Want to compute $$ I = \int_0^i \mathrm{d}z \frac{z}{\sqrt{z^2-1}}$$ on the complex plane using complex methods.
QUESTION: is the result $i \left( \sqrt{2}-1 \right)$ which one gets imposing $\arg\in[0,2\pi)$ the only possible one?
Perhaps, I can post here a GENERALIZATION of my previous question: Prove that one can define a branch of the function $\sqrt{1-z^2}$ in every region $D\subset \mathbb{C}$ such that the points $-1$ and 1 belong to the same connected component of the complement of $D.$ How many values can the integral $$\int_\gamma \frac{\mathrm{d}z}{\sqrt{1-z^2}}$$ take along a closed path $\gamma$ contained in $D$ ?

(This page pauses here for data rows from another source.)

Calculated properties

orthorhombic InB$_3$N$_2$P$_2$ [Amm2, no. 38] | PET-MAD-S 1.6 (machine-learned potential) | ΔE$_f$ 0.0 eV per atom
TaMoSe$_4$, ultrathin sheet | rev-vdW-DF2 | ΔE$_f$ -0.6 eV per atom
orthorhombic MnCrSe$_2$ [Imm2, no. 44] | MACE-MPA-0 (machine-learned potential) | ΔE$_f$ -0.3 eV per atom
rhombohedral TiPbO$_3$ [R3m, no. 160] | MACE-MPA-0 (machine-learned potential) | ΔE$_f$ -2.5 eV per atom [measured: TiPbO3 (P4mm): formation enthalpy = -1194 kJ/mol (298 K, Kubaschewski's thermochemical tables)]
monoclinic ordered Ta$_{0.75}$Nb$_{0.25}$O$_2$ [P2/m, no. 10] | PW91 (remark: doubtful: it includes the strain energy of another functional's geometry) | ΔE$_f$ -2.6 eV per atom
Mg6Zn2AlN [P4/mmm] | PET-OMat-S (machine-learned potential) | ΔE$_f$ 0.2 eV per atom
zircon-type BTaO$_4$ | SevenNet-l3i5 (machine-learned potential) | ΔE$_f$ -2.7 eV per atom
orthorhombic ordered Sn$_{0.5}$Ge$_{0.5}$O$_2$ [Cmmm, no. 65] | revPBE | ΔE$_f$ -1.3 eV per atom
InBr3, sheet | GGA-PBE | ΔE$_f$ -1.0 eV per atom
trigonal GeBi$_3$SbSe$_7$ [P3m1, no. 156] | r²SCAN+rVV10 | ΔE$_f$ -0.4 eV per atom
BaCaHf2O6 [P4/mmm] | GGA-PBEsol | ΔE$_f$ -3.3 eV per atom
Cd2Zn6S7Se [P3m1] | GGA-PBEsol | ΔE$_f$ -0.7 eV per atom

DFT results

MnFeInGa in Pmmm (-3% biaxial strain in the (010) plane) was studied in HSE06, where its computed E_gap equals 0.00 eV.
InGa4As2Sb3 in Imm2 ((001) biaxial strain, ε = +2%) was studied in PBEsol+D3(BJ) (remark: doubtful: the gap is so narrow that the bands may be crossed or inverted), where its computed E_gap equals 0.02 eV.
Within PET-MAD-S 1.6 (machine-learned potential), Mg2ZnGa5 in Cmmm is found to have a V/N of 17.6 Å³/atom.
Fr2Tl2I3Br in Pm was studied in r²SCAN, where its mean separation ⟨d⟩ between bromine and its 6 closest neighbors equals 3.608 angstrom and its mean separation ⟨d⟩ between iodine and its 6 closest neighbors equals 3.729 angstrom.
As measured, CdSc2S4 (spinel, Fd-3m) has an optical gap of 2.3 eV (optical absorption). CdSc2S4 in P-42m was studied in HSE06, where its computed minimum vertical band gap equals 3.495 eV, its hole eff. mass (directional harmonic avg.) equals 1.592 mₑ, its shear modulus (VRH average) equals 12.08 GPa, its modulus of elasticity (Hill average) equals 32.14 GPa, its elastic constant C11 equals 42.90 GPa and its elastic constant C12 equals 30.54 GPa.
Within r²SCAN, Li12SbAs3 in Pm-3m is found to have a hole eff. mass (directional harmonic avg.) of 0.342 mₑ and a mixing energy relative to Li3Sb and Li3As in the Fm-3m structure of 9.971 meV/atom.
V2Al in Cmcm (under an applied pressure of 6 GPa) was studied in r²SCAN, where its DOS within ~0.2 eV of E_F equals 0.796 states/eV per atom.
Nb5MoCN5 in P3m1 was studied in rev-vdW-DF2 (remark: doubtful: it includes the strain energy of another functional's geometry), where its enthalpy of formation equals -1.05 eV/atom.
Within r²SCAN, Ti4IrCu3 in P4mm is found to have a V/N of 14.4 Å³/atom.
RuCoPbO6 in P312 (at 2 GPa) was studied in HSEsol (remark: doubtful), where its computed E_gap equals 1.05 eV.
Within HSE06, Ir4Cu3 in R3 is found to have a V/N of 13.2 Å³/atom.
Within PBEsol, LaYTl2TeS3 in Pm is found to have an ε(0) of 21.2.
Within rev-vdW-DF2, CaCuP in P6_3/mmc is found to have a V/N of 18.3 Å³/atom.
Within LDA, CdZn3S2Te2 in R3m is found to have a V/N of 24.2 Å³/atom.
Within PBEsol, Li4NBr in R-3m is found to have a V/N of 13.4 Å³/atom.
Within PBEsol, YTlSe2 in P6_3/mmc ((0001) biaxial strain, ε_∥ = +2%, ε_⊥ = 0) is found to have an energy relative to the unstrained structure of 6.690 meV/atom and a mean in-plane stress (negative in compression) of 1.857 GPa.
Mg3Zn4O7 in R3m ((0001) biaxial strain, ε = +1%) was studied in HSE06, where its computed E_gap equals 2.97 eV.
Within r²SCAN, TiPdCuIn in F-43m is found to have a DOS within ~0.2 eV of E_F of 0.487 states/eV per atom, a ⟨v_F⟩ of 3.563 10⁵ m/s, a directionally averaged bare plasma frequency of 3.306 eV and a (ρλ)_avg over directions of 17.40 10⁻¹⁶ Ω m².
rubidium hexafluoroplatinate(IV) in Fm-3m was studied in PBEsol, where its lowest ω_opt(Γ) (< 0 if imaginary) equals 50.86 cm⁻¹.
Zn3Hg3SeTe5 in Pmm2 was studied in OFR2 (remark: doubtful: the gap is so narrow that the bands may be crossed or inverted), where its computed minimum vertical band gap equals 0.087 eV.
Y2LaInO in P4/mmm was studied in HSE06, where its DOS within ~0.2 eV of E_F equals 0.568 states/eV per atom.
Within PBEsol, Bi2SO6 in C2/c is found to have a V/N of 13.0 Å³/atom.
CsSrAs in P4/nmm was studied in optB88-vdW, where its hole eff. mass (directional harmonic avg.) equals 1.023 mₑ.
Within evGW@r²SCAN, CdMgSSe in Pmm2 is found to have a computed E_gap of 3.42 eV.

The integrand has a primitive $\sqrt{z^2-1}$. That said, you need to be careful with the being on a consistent branch of the square root throughout the integration interval. Other than that, it doesn't matter what the contour is.
Assume we are on a branch of the square root such that $\sqrt{-1}=i$. Then the integral is
$$ \sqrt{-2}-\sqrt{-1} = (\sqrt{2}-1) i$$
EDIT
What if we do cross a branch cut? Assume we do at $z=i a$ where $0<a<1$. Then if the second branch is $\sqrt{-1}=-i$, then the integral has value
$$\left (\sqrt{2}-\sqrt{1+a^2}\right) (-i) + \left ( \sqrt{1+a^2}-1\right) i$$